ASSIGNMENT: According to the race report, how long did each of the two cycling loops take the writer?

EXCERPT:
○ ○ ○ ○ ○ ○ ○
I started in the second wave and as usual I elected to stay out wide in the water. I started at a modest pace letting other hare off as is normally the case at the start of the swim. Typically enough after about 100m I found people were starting to swim across me, which was super frustrating as I hadn’t changed my line to the turn buoy and all the interruptions were upsetting my momentum. For a brief moment I thought how the hell was I going to manage another 1400 m of this but I knew from experience after the first turn buoy things normally settle down as swimmers fan out. This is exactly what happened. I did stop once or twice but that was to get a clear view of where there was clear water ahead of me. When I’m allowed settle into my own pace I’m fine and I gained momentum. We had to pass several buoys before doubling back. The funny thing was I was again swimming solo 30 feet wide of everyone and when I checked the gps path of my swim afterwards I was laughing at how dead straight my path was.

I exited the water in 30 mins 40 seconds, which wasn’t lightening fast at all, but would be the same pace I would swim in the pool so given all the initial breaks in momentum I was very pleased.

The cycle was made up of 2 loops of 20km around the Blessington lake with most on the circuit on the N81. This road is of decent quality which is what you want unlike the last 4 km which were on backroads, the surface of which was very poor indeed. I did tell myself I would pace myself on the first loop so I wouldn’t exhaust myself for the second lap but thats much harder to carry out in practice. I never seem to be able to take it easy as was evidenced by my splits, cycling loop 1 in 37 mins and the second in 38 mins. Im nothing if not consistent 🙂

 

It felt a bit weird nay anticlimactic finishing my race in the transition zone rather than running across the line but I was delighted to be there given the leg injury and I was very pleased with my performance in the water and on the bike given how little training I’ve done for the standard distance. In the end I managed 13th over all and first in my age group so not bad at all.

I have had a precautionary mri on the leg and will decide what to do next based on the results. I did some treadmill running today without any pain so things may be looking up !!
○ ○ ○ ○ ○ ○ ○
DATA SHOWN:
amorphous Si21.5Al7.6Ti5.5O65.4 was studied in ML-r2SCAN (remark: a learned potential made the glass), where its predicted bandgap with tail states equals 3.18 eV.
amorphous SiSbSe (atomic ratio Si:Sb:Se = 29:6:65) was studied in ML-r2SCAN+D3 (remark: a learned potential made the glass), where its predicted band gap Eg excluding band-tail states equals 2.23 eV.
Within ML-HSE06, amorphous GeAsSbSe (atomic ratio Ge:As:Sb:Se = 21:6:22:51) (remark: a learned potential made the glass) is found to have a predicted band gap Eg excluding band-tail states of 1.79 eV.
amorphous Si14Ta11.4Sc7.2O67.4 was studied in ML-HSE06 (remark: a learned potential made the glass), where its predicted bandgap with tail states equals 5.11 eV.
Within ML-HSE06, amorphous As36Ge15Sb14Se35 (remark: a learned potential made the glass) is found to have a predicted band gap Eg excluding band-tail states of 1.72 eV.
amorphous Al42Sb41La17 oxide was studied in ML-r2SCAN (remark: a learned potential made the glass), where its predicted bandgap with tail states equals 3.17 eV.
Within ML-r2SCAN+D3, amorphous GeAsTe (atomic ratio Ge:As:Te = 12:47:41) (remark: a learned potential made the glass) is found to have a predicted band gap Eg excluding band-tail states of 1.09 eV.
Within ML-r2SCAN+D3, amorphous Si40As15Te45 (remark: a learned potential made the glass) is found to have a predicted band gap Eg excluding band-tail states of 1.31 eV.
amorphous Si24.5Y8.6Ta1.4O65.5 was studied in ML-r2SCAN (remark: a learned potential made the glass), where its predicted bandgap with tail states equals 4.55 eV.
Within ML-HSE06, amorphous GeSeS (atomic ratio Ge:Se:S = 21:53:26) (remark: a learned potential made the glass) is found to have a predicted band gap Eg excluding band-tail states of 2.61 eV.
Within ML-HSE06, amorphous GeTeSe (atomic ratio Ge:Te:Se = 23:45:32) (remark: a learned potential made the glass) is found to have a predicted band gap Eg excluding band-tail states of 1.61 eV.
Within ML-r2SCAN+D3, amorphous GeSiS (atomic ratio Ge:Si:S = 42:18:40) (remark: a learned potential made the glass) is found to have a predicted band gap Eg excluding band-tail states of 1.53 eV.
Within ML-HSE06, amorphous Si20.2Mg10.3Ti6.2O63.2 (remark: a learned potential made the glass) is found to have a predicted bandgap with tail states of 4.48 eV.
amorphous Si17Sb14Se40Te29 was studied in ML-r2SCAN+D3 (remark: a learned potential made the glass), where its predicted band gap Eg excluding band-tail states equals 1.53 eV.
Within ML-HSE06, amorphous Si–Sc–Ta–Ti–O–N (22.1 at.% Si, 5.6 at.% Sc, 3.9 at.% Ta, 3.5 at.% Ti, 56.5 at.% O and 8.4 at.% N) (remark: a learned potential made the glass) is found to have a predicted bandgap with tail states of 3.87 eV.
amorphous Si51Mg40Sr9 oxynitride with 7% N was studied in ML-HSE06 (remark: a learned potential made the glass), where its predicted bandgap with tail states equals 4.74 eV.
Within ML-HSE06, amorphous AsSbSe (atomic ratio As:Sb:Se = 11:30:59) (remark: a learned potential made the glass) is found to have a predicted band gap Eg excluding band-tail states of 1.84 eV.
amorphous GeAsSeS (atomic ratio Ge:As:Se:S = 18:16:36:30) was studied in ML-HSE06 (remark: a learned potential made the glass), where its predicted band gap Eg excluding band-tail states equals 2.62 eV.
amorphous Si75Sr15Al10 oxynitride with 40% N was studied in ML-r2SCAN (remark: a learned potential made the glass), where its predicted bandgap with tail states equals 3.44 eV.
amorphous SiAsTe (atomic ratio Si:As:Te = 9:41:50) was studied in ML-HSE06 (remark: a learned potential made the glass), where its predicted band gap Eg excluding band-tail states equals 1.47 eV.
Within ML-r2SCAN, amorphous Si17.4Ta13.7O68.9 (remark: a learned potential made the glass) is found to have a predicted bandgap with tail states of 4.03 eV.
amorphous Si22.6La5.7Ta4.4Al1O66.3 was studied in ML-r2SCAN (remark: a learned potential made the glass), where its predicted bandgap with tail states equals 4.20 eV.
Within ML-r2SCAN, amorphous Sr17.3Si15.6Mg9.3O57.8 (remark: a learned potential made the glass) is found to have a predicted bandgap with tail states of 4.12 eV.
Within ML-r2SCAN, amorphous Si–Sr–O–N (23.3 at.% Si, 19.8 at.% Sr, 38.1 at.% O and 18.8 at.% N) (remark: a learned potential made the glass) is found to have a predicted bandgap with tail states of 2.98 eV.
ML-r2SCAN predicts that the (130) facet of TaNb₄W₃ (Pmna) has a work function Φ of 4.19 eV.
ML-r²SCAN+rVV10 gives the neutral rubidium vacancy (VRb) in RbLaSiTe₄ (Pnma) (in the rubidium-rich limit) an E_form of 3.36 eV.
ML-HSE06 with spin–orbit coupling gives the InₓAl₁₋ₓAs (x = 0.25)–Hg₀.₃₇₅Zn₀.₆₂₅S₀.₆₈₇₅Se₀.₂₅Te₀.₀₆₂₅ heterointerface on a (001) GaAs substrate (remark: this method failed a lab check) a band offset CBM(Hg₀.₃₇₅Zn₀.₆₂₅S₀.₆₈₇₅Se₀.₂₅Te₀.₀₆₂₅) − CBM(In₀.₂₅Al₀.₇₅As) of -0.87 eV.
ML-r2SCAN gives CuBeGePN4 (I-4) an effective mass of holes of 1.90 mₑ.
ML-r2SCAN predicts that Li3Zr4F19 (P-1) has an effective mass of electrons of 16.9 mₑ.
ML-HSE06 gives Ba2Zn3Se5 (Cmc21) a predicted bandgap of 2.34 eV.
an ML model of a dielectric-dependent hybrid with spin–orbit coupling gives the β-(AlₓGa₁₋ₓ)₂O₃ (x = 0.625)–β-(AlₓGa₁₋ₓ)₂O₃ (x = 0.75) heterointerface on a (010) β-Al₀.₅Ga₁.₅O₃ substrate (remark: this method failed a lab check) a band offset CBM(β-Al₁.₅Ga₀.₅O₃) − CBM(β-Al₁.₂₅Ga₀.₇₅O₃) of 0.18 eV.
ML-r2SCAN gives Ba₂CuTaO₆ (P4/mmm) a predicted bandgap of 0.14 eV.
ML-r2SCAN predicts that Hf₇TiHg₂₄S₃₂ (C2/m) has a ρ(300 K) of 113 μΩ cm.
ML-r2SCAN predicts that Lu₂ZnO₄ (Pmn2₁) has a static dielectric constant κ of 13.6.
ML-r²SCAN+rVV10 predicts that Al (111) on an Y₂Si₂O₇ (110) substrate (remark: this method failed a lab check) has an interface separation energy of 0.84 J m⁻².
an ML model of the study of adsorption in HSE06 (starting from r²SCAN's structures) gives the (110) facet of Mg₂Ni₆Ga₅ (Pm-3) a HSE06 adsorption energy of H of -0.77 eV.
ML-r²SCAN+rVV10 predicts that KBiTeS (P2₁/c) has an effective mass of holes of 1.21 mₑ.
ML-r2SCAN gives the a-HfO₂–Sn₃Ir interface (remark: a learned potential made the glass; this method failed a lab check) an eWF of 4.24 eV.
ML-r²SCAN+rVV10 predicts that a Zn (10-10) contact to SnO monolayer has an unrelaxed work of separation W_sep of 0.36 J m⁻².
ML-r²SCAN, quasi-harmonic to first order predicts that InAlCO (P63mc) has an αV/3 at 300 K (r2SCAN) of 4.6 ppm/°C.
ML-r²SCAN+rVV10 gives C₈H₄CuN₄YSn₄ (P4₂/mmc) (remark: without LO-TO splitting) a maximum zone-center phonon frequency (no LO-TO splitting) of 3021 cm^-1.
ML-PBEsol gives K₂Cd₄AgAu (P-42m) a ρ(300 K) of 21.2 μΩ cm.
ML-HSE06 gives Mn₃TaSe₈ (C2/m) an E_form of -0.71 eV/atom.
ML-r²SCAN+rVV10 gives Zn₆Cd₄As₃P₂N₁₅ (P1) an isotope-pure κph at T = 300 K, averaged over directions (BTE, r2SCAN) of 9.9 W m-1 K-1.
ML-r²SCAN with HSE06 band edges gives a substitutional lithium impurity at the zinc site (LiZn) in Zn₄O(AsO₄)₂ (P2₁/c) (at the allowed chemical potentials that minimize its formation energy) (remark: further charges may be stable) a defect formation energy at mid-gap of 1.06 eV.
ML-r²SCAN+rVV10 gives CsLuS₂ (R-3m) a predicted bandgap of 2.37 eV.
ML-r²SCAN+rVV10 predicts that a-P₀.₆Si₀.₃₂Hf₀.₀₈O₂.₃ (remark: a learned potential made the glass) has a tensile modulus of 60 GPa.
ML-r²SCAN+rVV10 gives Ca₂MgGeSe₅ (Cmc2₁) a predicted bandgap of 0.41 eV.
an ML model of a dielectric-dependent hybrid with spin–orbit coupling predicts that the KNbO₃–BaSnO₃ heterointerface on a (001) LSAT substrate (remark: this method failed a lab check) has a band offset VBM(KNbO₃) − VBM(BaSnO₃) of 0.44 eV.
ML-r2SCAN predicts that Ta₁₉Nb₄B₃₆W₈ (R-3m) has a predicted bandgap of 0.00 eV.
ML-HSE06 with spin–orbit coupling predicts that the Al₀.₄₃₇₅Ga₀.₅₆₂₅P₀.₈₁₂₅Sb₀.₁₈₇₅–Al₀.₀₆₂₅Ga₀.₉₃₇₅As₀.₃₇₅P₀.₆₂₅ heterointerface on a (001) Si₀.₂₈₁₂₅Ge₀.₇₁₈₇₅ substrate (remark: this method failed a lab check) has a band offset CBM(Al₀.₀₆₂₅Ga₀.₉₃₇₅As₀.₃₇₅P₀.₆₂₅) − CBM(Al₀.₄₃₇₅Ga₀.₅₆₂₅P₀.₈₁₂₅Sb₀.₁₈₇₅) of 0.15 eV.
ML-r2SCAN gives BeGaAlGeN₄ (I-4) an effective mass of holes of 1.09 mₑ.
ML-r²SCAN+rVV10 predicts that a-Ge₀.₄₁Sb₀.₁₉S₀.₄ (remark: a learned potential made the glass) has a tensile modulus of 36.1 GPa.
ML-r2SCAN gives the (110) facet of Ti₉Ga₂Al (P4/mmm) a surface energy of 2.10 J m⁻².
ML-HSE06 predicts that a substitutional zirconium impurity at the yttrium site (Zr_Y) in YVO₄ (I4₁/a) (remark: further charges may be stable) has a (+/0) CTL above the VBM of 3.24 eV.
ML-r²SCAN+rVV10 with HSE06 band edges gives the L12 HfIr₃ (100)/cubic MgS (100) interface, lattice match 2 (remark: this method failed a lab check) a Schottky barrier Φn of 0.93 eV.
○ ○ ○ ○ ○ ○ ○
TASK SOLUTION: The first loop took 37 minutes and the second took 38 minutes.